Friday, September 18, 2009

2005 Chardonnay and Pinot Noir from Kistler

Since inaugural vintage 1979, winemaker Steve Kistler who teamed up with Mark Bixler, has produced chardonnays and pinots of exquisite quality. The wines of the first decade I didn’t taste, and they’re now all gone (at least the remaining bottles will not have last – these kind of wines should be drunk within their first ten years). The first bottles I came along in the early 90s, were all good to very good, but since the last vintages of the 90s, the quality improvement has been remarkable. Kistler and Bixler now owns 24 hectares of vineyards, but they also source grapes from various cool and great vineyards around Carneros, Russian River and Sonoma Coast. Methods are all the same utilized at leading premium domains of Burgundy, but style wise wines are Californian, of course. However, over the last vintages, the style has become more and more elegant.
These two wines, tasted at a full day California Wine Seminar I held for sommeliers, both showed what a talented winemaker Steve Kistler is.

2005 Chardonnay McCrea Vineyard / 94
Steve Kistler shows his skills with Chardonnay in this lovely, pure and elegant wine, made from grapes bought from the well known McCrea Vineyard on 240 meters altitude in Sonoma Mountain. It was planted with low yielding clones in 1970, but has been managed (very well) by Kistler and his partner Mark Bixler since 1983. Grapes are whole bunch pressed, and the grape must is then completely fermented in French oak barrels, not more than 50 percent new, and kept on its lees with full malolactic fermentation for around one year.
Color is young and pale, and the nose is quite discrete with fine notes of cool climate fruit, pure and fresh with a finesse normally found in fine wines from Burgundy, but not too often in California. The oak is also very well integrated, and I find no buttery or creamy notes of the malolactic fermentation. Great finesse and balance is also found on the palate, medium bodied with a lively acidity, and just a touch of spiciness (almost like cloves) from the oak. One way to check the quality of New World chardonnays is to let them sit in glass for 30 minutes. Wines that loose most of its aromas and flavors are rarely of great quality. Wines that keep their finer fragrances, and even improve in the glass, are great. This wine stays perfectly well and keeps its finesse at even higher temperatures than its recommended 12-14 degrees. Drink it thru 2012.

2005 Pinot Noir Kistler Vineyards / 92-93
Things I look for in a pinot, is fragrance and elegance. A Pinot should never be heavy, neither to week, and its seductive fruit shouldn’t be covered in oak. In that sense, this is a lovely and well recommended wine.
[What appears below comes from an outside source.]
Calculations on Au<sub>3</sub>S<sub>3</sub>SeTa (R3m, #160) with WC (remark: doubtful: it includes the strain energy of another functional's geometry) yield an energy of mixing from Au3TaSe4 and Au3TaS4 in the P-43m structure of -3.251 meV/atom.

Simulation summary

Within PBE, Sc2AlGaO6 (space group Cm, no. 8) is found to have a mean interatomic distance between aluminum and its 4 nearest neighbouring atoms of 1.949 Å and a mean interatomic distance between gallium and its 4 nearest neighbouring atoms of 1.901 Å. Within r2SCAN, Al3Ga3As4Sb2 (space group Cm, no. 8) is found to have a mean interatomic distance between aluminum and its 4 nearest neighbouring atoms of 2.529 Å and a mean interatomic distance between gallium and its 4 nearest neighbouring atoms of 2.527 Å. Al3InP2AsSb (space group Pmm2, no. 25) was studied in PBE, where its mean interatomic distance between aluminum and its 4 nearest neighbouring atoms equals 2.506 Å. Within PBEsol, Al7GaP2As6 (space group Imm2, no. 44) is found to have a mean interatomic distance between aluminum and its 4 nearest neighbouring atoms of 2.436 Å. InGaAlBN4 (space group Pm, no. 6) was studied in PBE, where its mean interatomic distance between aluminum and its 4 nearest neighbouring atoms equals 1.927 Å and its mean interatomic distance between boron and its 4 nearest neighbouring atoms equals 1.689 Å. In3Ga3AlBN8 (space group Cm, no. 8) was studied in PBE, where its mean interatomic distance between aluminum and its 4 nearest neighbouring atoms equals 2.008 Å and its mean interatomic distance between boron and its 4 nearest neighbouring atoms equals 1.778 Å. Within PBE+D3(BJ), Al2GaSe2S (space group Cm) is found to have a mean interatomic distance between aluminum and its 4 nearest neighbouring atoms of 2.444 Å. Within PBEsol, InAl3PAs3 (space group Pm, no. 6) is found to have a mean interatomic distance between aluminum and its 4 nearest neighbouring atoms of 2.444 Å.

Grapes comes from cool sites in Occidental in the coolest parts of Russian River, and production is classic with no stems, a few days of cold soak and a total of 22-28 days of skin contact with pigeage, natural yeast, malolactic fermentation in French oak casks, and then only a year in total in oak. At first, the nose is upfront fruity with intense aromas of red and dark cherries, sloe and also wild raspberries. With some air, more elegant och complex nuances make its way through the fruit, and as always (nowadays) the oak is very well integrated. On the palate, this is a very seductive wine, soft and silky with ripe tannins and a lively and fresh acidity that make a fine balance with the almost sweet and very elegant fruit. It’s hard not to like this wine. It should keep well over the next 6-8 years.